Gerald Schwartz USAAC (USAAF) 1940 - 1945

   

Chapter 22: Our First Fresh Meat. Shelled by 88mm Cannon.

Aug 22,1943: With the war in Sicily over, our operations are reduced considerably. Only one bombing mission, the day before yesterday, at the Railroad Marshaling yards in Naples.

My three months stay in Sicily was notable for many things, however two events take precedence over the others.

The first occurred shortly after we arrived at our second airfield (Scordia) in early August. A small group of us (Pilots and ground crew) decided that It was about time we got to eat some fresh meat after a year of canned corned beef. Accordingly about 7 of us got on a weapons carrier (a small truck) and we set off on the coast road seeking a herd of cattle of some kind. About an hours drive later we looked down from the high coast road and saw a herd of cattle grazing on the Plains below us.
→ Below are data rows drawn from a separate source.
First-principles data

ordered Ge0.375Si0.625 (P-4m2), under biaxial strain of +1.2% in the (110) plane; DFT-HSE06; theoretical bandgap: 0.94 eV
TiTe2 (Fd-3m); DFT-r2SCAN (remark: doubtful); softest optical mode frequency at q = 0 (negative if unstable): 72.36 cm-1
La2Pb2SO3Cl2 (Pm); DFT (LDA); theoretical bandgap: 2.54 eV
SrGa4O7 (C2/c), ε_[010] = +1.5%, uniaxial; DFT-r2SCAN; d_max from Ga to its first coordination shell: 1.889 Å; average Poisson strain: -0.410 %
LaCuSi (P63/mmc), ε_[11-20] = -4.5%, uniaxial; PET-OMat-S (machine-learned potential); atomic volume: 21.1 Å³/atom [measured: unstrained LaCuSi (P63/mmc): volume = 21.41 Å³/atom (diffraction)]
Ca6Ni3Pd2Rh (Immm); DFT-HSE06; theoretical bandgap: 0.00 eV
Ta2HfC2Si (I4mm); DFT-HSE06; compression modulus: 199 GPa
BaLa2Se3 (P-3m1); DFT-r2SCAN; phonon-limited in-plane resistivity ρ_ab at 300 K: 37.84 μΩ-cm; c-axis resistivity due to electron-phonon scattering at 300 K: 55.01 μΩ-cm; dimensionless electron–phonon coupling λ_el-ph: 0.317; electronic MFP λ_e (T = 300 K): 7.173 nm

On the way down we had to pass through a camp of Redcaps (British Army Constabulary), and they stopped us demanding to know where we were headed. We said we were going to kill a bull and have fresh meat for the first time in a year. They said we could not do that because when we drove over the dirt road enroute to the herd, the dust would roil up behind us and the Germans who had 88 mm Cannons in caves on Mt. Etna, would shell them. In addition, we could see the British Infantry advancing from farmhouse to farmhouse.
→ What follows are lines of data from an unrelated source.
Computed values

Compound & Space group & System & Method & Remark & Surface formation energy [J m⁻²] \\
\hline
ZnBeSi2N4 & Pc & (110) surface & DFT-r2SCAN & may be polar & 2.18 \\
Bi2TeS2 (01-18) & R3m & - & r²SCAN+rVV10 & - & 0.41 \\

Computed values

Compound	Symmetry	Case	Theory	Result	experimental value
CdZn3S4	Pmm2	-	r2SCAN+D3(BJ)	calculated direct gap E_g,dir 2.255 eV	Cd0.25Zn0.75S (alloy, P63mc): band gap = 3.2 eV (film, optical absorption)
RbCl2F	P4/mmm	under uniaxial strain of +1% in the [100] direction	HSE06	calculated direct gap E_g,dir 4.210 eV; energy difference ΔE with respect to the unstrained lattice 0.212 meV/atom; applied uniaxial stress (σ > 0 for tension) 0.241 GPa	-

Well, we weren't going to take no for an answer and we just drove right through them, and sure enough we left a huge trail of dust behind us. It didn't take long before shells were passing over our head heading for the Redcap camp. It seems we were too close to Mt.Etna for the German cannons to be depressed low enough to target us.

We approached the herd and our line chief, Sgt Beck, shot a bull between the eyes with a Springfield Rifle (303 caliber). We had brought engine change chains with us and we wrapped them around him and somehow managed to load him on the truck. He was so large that his head and neck hung over the tail gate of the truck.

I felt embarrased somewhat for having killed the bull, and I gave the young boy who was guarding the herd, a case of canned corned beef. He said it was not necessary, because the herd belonged to the "patron", and he was in Naples. He only used to come to Sicily one week each year, on vacation. So there was no harm done. I gave him the case of Corned Beef anyway.

As we drove back through the British Redcap camp we were lucky to escape with our lives They were sore as a boil having had to endure a shelling so that we could get fresh meat. I can still hear their angry shouts of "Bloody Yanks!" ringing in my ears !

En route back to our camp, in the August heat, the bull began to swell up, and by the time we returned to camp he had ballooned somewhat ! We hung him up on an engine change tripod and turned him over to a couple of Texans who skinned and butchered him, and turned him over to our cooks. They gave us the liver which I subsequently cooked on our little gasoline stove in our tent. So, for a few days The whole camp had fresh meat due to our determination to get it any any cost! We repeated this operation several more times during our stay in Sicily, and it served to make our lives a little more bearable.

In my next chapter, I will tell of the other remarkable event which occurred during my stay in Sicily.

So ends part 22 of my wartime memoirs.